Mechanisms for diversity
We will describe possible mechanisms for
implementing diversity at various levels of abstraction in computer systems.
Bits, Bytes, Strings
Sequences of bits in conventional computer systems
carry very exact functional meaning, and the slight alteration of a sequence of
bits may cause drastic errors in the computer system or render them inoperable.
This is true in computer communication, where bits across a network medium
conform to specific protocols mutually understood by the communicating parties,
as well as data representation, where bits stored on disk conform to specific
file formats for data, and finally program representation, where bits stored on
disk or in memory represent executable code. In conventional computer
systems, there is not much tolerance for any alteration of bits in message,
data, or code representation.
We propose that such tolerance for variation in bits in message, data, or
code representation may be essential for building robust computer systems.
Objects, agents
Objects and agents are essentially fragments of code
(usually components of a program or software system) which have semantic meaning
and functional purpose. There are two levels of diversity possible
here. One is merely bit-level diversity; that is, altering the bit-pattern
signatures of objects or agents but retaining the exact functional and
behaviorial characteristics. The second is behaviorial diversity,
where a population of similar code fragments possesses minor variations in
behavior.
The most promising mechanisms for generating bit-level diversity in code
fragments such as objects and agents are code obfuscation techniques
[1][2]. These techniques "scramble" the program code but retain exact
functional behavior. In [1], techniques such as variable recomposition,
structure dissolving, and re-modularization provide ways to "mess-up" code but
retain exact behavior. In [2], techniques such as function composition and
homormophic functions may be applied to "rewrite" code but retain the same
functionality.
In a population of objects or agents which are deems to perform the same
function, minor variations in behavior among each individual may increase
robustness of the population as a whole.
In addition, the object/agent may use varying messaging protocols to
communicate with other objects/agents. (See next section.)
Messages
Ensuring interoperability of objects/agents while trying to
promote diversity in the messages between them may seem to be a contradiction,
but there are several possibilities. One possibility is to utilize
self-describing messages, where message format and semantics is entirely
self-described within the message itself, thus enabling transmission of critical
data elements in varying orders and formats. For example, each sent message may
contain random placement of parameters, or a random encoding of
parameters. (Of course, a method for determining the placement and
encoding of parameters must still be encoded in the message or mutually
understood by the communicating parties). Such a mechanism has been common
in the area of cryptography, where random encryption keys and nonce values are
used for each message transmission.
Programs, software systems
Computers, hosts
At the computer or host level, diversity in operating
systems is the likely the most useful mechanism. Since many security
attacks rely on flaws in particular operating systems (UNIX buffer overflow,
Windows NT kernel bugs...), building computer systems based on a diverse set of
operating systems may prove beneficial in avoiding one particular flaw from
compromising all hosts in the system.
The need for diversity in operating systems also argues for the need for
operating systems to be dynamically self-repairing and self-adaptive.

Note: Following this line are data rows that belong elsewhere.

Computed values

formula & case & method & remark & result \\
\hline
Si(100)-(2×1), with one Cl on each dimer atom & etch step (*Si)2CCl2 + HCl(g) → (*Si)CHCl2 + *SiCl (HCl breaking the C-Si back bond; once the site has reacted with 1 Cl2; C in place of the reacting Si atom), 1.18 nm² cell & rev-vdW-DF2//r2SCAN+rVV10 & not checked against measurements; includes the strain of a crowded layer & adsorption energy before reaction (negative if bound) -0.15 eV; reaction energy (from the separated reactants to the product) -0.44 eV \\
α-cristobalite SiO2(101) with 4.9 single silanols per nm² & reaction O-Mo(NtBu)2(NMe2)* + H2O → O-Mo(NtBu)(NHtBu)(NMe2)(OH)* (addition across a double bond; following O-H* + Mo(NtBu)2(NMe2)2 → O-Mo(NtBu)2(NMe2)* + HNMe2; the grafted Mo is bonded to one O of the surface), 1.63 nm² cell & rev-vdW-DF2//r2SCAN+rVV10 & not checked against measurements & adsorption energy before reaction (negative if bound) -0.17 eV; reaction energy (from the separated reactants to the product) 0.07 eV; reaction energy (from the separated reactants to the product, at the best site found) -0.31 eV \\
clean Ge(001)-2×1, with its top layer of Si & reaction Ge2H6(g) → GeH3* + GeH3* (dissociative adsorption; the two halves go to facing atoms of two dimer rows) at whichever two nearby dimer atoms give the lowest path (bare Si and bare Si), 2.56 nm² cell & rev-vdW-DF2//r2SCAN+rVV10 & not checked against measurements & adsorption energy before reaction (negative if bound) -0.61 eV; reaction energy (from the separated reactants to the product, at the best site found) -2.27 eV \\
Ge(110) surface covered with adsorbed hydrogen & reaction Ge2H6(g) + H* → GeH3* + GeH4(g) (exchange with a surface group; the molecule's Ge atom gives one of its own H atoms to the leaving group, and takes the surface's) at a surface Ge atom, surface supercell of 1.36 nm² & ωB97M-V//r2SCAN+rVV10 & not checked against measurements & adsorption energy before reaction (negative if bound) -0.31 eV; reaction energy (from the separated reactants to the separated products) -0.25 eV; reaction energy (from the separated reactants to the adsorbed products, before desorption) -0.43 eV; desorption energy of the gaseous product 0.18 eV \\
β-Si3N4(10-10) with 4.5 NH2 and 4.5 NH per nm² & etch step (*N)3Si(NH2) + H2O(g) → (*N)3Si(OH) + NH3(g) (H2O replacing NH2), 1.32 nm² cell & HSE06-D3(BJ)//r2SCAN+rVV10 with a CCSD(T) cluster correction & not checked against measurements & adsorption energy before reaction (negative if bound) -0.55 eV; reaction energy (from the separated reactants to the separated products) -0.62 eV; reaction energy (from the separated reactants to the adsorbed products, before desorption) -1.02 eV; desorption energy of the gaseous product 0.40 eV \\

MoCrIr2 in Pmm2, orthorhombic by DFT (r2SCAN) -> g(E_F) 0.57 per eV per atom
PuF4 in Fmmm, orthorhombic by r²SCAN+rVV10 -> convex hull distance ΔE_hull 73 meV per atom, cohesive energy 5.28 eV per atom, density ρ 8.49 g/cm^3, formation enthalpy with spin-orbit coupling -3.865 eV per atom; vs observed: PuF4 (C2/c): formation enthalpy -1778 kJ/mol; PuF4 (monoclinic, C2/c): density 7 g/cm³ (293 K)
AlSeCl7 in P1, triclinic by r²SCAN+rVV10 -> electron band mass 16.00 m_e
Pd6AgAu2 in C2/m, monoclinic by DFT (r2SCAN) -> volume-normalized absorption cross section of a small nanosphere in water (400–700 nm) 19 μm²/μm³, volume-normalized absorption cross section of a small nanosphere in water (700–1350 nm) 4.1 μm²/μm³
Hf4CuAg in P4/mmm, tetragonal by DFT (r2SCAN) -> volume-normalized absorption cross section of a small nanosphere in water (400–700 nm) 12 μm²/μm³, volume-normalized absorption cross section of a small nanosphere in water (700–1350 nm) 5.1 μm²/μm³
C18H8O2S2 in P2_1/c, monoclinic by r²SCAN+rVV10 -> abs(C_Q) for S 23.2 MHz, highest zero-field quadrupole resonance frequency of the S nuclei 11.6 MHz
TaNb3V4O20 in Pm, monoclinic by DFT (r2SCAN) -> electron band mass 0.80 m_e
Ba8Pd2PtAu in P2/m, monoclinic by DFT (r2SCAN) -> incompressibility 20 GPa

When Ni$_{4}$MgSc (F-43m) is calculated with r²SCAN, the volume is 13.0 Å³/atom.
We ran r²SCAN on YbNi5Si3 (Pnma) and found that its volume is 12.7 Å³/atom.
When AmScCsSe$_{5}$ (Cmcm) is calculated with r2SCAN+rVV10, the volume is 28.6 Å³/atom.
We ran r2SCAN+rVV10 on C7H19IN2 (P21) and found that its volume is 9.1 Å³/atom.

{"compound": "MgZnSi2N4", "space_group": "P2_1, No. 4", "system": "+1.5% biaxial strain in the (001) plane", "method": "HSE06@PBE", "theoretical bandgap energy [eV]": 5.01}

Simulation summary

CrTaO4 (Pmn21, no. 31), (100) slab, 4.5 Å film by DFT-PBEsol → largest spin moment on one atom 2.309 μB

DFT results

When monoclinic ordered Mg₀.₂₅Cd₀.₇₅Te₀.₇₅S₀.₂₅ (Cm) is calculated with PET-MAD-S 1.6 (machine-learned potential), the volume is 32 Å³ per atom.

We ran r2SCAN on Sr2Au2ZnSi5 (Amm2) (-0.5% uniaxial strain along [100]) and found that its longest distance from Zn to its first shell of neighbours is 2.610 Å and its mean transverse strain is 0.149 %.

When tetragonal CoAgNi₄Ga₂ (I4/mmm) is calculated with SCAN+rVV10 (remark: doubtful: it includes the strain energy of another functional's geometry), the formation energy is -0.1 eV per atom.

When rhombohedral LiCuHfBr₆ (R3) (shear strain of +2.25% between the [11̄00] and [0001] directions) is calculated with rVV10, the energy relative to the unstrained cell is 0.240 meV/atom and the shear stress is 0.126 GPa.

When tetragonal ordered Cd₀.₅Hg₀.₅Se (P4̄m2) is calculated with OFR2, the energy of mixing from CdSe and HgSe in the F-43m structure is 5.065 meV/atom.

When RbIrS2 (R-3m) is calculated with PBEsol, the hole mass (harmonic mean over directions) is 0.798 m_e, the shear modulus (Hill average) is 44.13 GPa, the Young's modulus (Hill average) is 111.3 GPa, the elastic constant C11 is 181.9 GPa and the elastic constant C12 is 53.13 GPa.

We ran r2SCAN on ZnS (P3m1) (+3.6% shear strain between [0001] and [1-100]) and found that its lowest optical phonon at the zone centre (negative if imaginary) is 33.48 cm⁻¹, its mean electronic relative permittivity is 5.414 and its long-wavelength refractive index (mean over directions) is 2.327. Experimentally, unstrained ZnS (phase not stated) has a refractive index of 2.36 (at 600 nm). Experimentally, unstrained ZnS (zincblende, F-43m) has an electronic permittivity of 5.14.

We ran PET-MAD-S 1.6 (machine-learned potential) on triclinic Pd₃Au₃Cu₃In₂Sn (P1̄) and found that its volume is 16 Å³ per atom.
Computed values

The (11-20) surface of NaPdO6I [P312] (7.7 Å film) was studied in r2SCAN meta-GGA, where its surface energy γ equals 1.55 J/m². Within DFT (PBEsol), SrFeO₆I [P312] (remark: not the ground state) is found to have a highest spin magnetic moment among all atomic sites of 3.889 Bohr magnetons.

DFT results

r2SCAN predicts that Sc$_5$Ni$_3$ (space group #123) (remark: without LO-TO splitting) has a maximum zone-center phonon frequency (no LO-TO splitting) of 255 1/cm. PET-OMAD-S (machine-learned potential) predicts that CdSnPAs (space group #24) (remark: without LO-TO splitting) has a maximum zone-center phonon frequency (no LO-TO splitting) of 321 1/cm. PET-OMat-S (machine-learned potential) gives Mg$_4$CuZn (space group #97) (remark: without LO-TO splitting) a maximum zone-center phonon frequency (no LO-TO splitting) of 256 1/cm. PET-OMAD-S (machine-learned potential) gives Au$_2$Al$_2$S$_2$TeSe (space group #1) (remark: without LO-TO splitting) a maximum zone-center phonon frequency (no LO-TO splitting) of 414 1/cm. PBEsol gives BaBiO2I (space group I4mm) (remark: without LO-TO splitting) a maximum zone-center phonon frequency (no LO-TO splitting) of 392 1/cm. PBEsol predicts that ScFeO$_3$ (space group #167) (remark: doubtful; without LO-TO splitting) has a maximum zone-center phonon frequency (no LO-TO splitting) of 667 1/cm. SOGGA gives CaLiScIn (space group F-43m) (remark: without LO-TO splitting) a maximum zone-center phonon frequency (no LO-TO splitting) of 288 1/cm. HSE06 predicts that Zr$_2$Ru$_3$In (space group #123) (remark: without LO-TO splitting) has a maximum zone-center phonon frequency (no LO-TO splitting) of 276 1/cm.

[***] Possibilities include dynamic OS kernels which are kernels
modifiable at runtime, dynamic OS services which are activated or migrate based
on need, and OS's which automatically detect and isolate faulty services to
repair or replace them, with possible evolutionary changes.
Networks
Currently, the Internet is composed of many interconnected
networks, held together by critical infrastructure components such as backbones
and routers. Although redundancy was incorporated into the design of the
Intenet, diversity is defnitely lacking. The Internet uses standard well-known
protocols with vary little variation, thus attackers with detailed understanding
of Internet protocols may disrupt the Internet fairly easily. [*] In
addition, such attacks may be repeatedly used on different networks since many
rely on the same architecture and protocols.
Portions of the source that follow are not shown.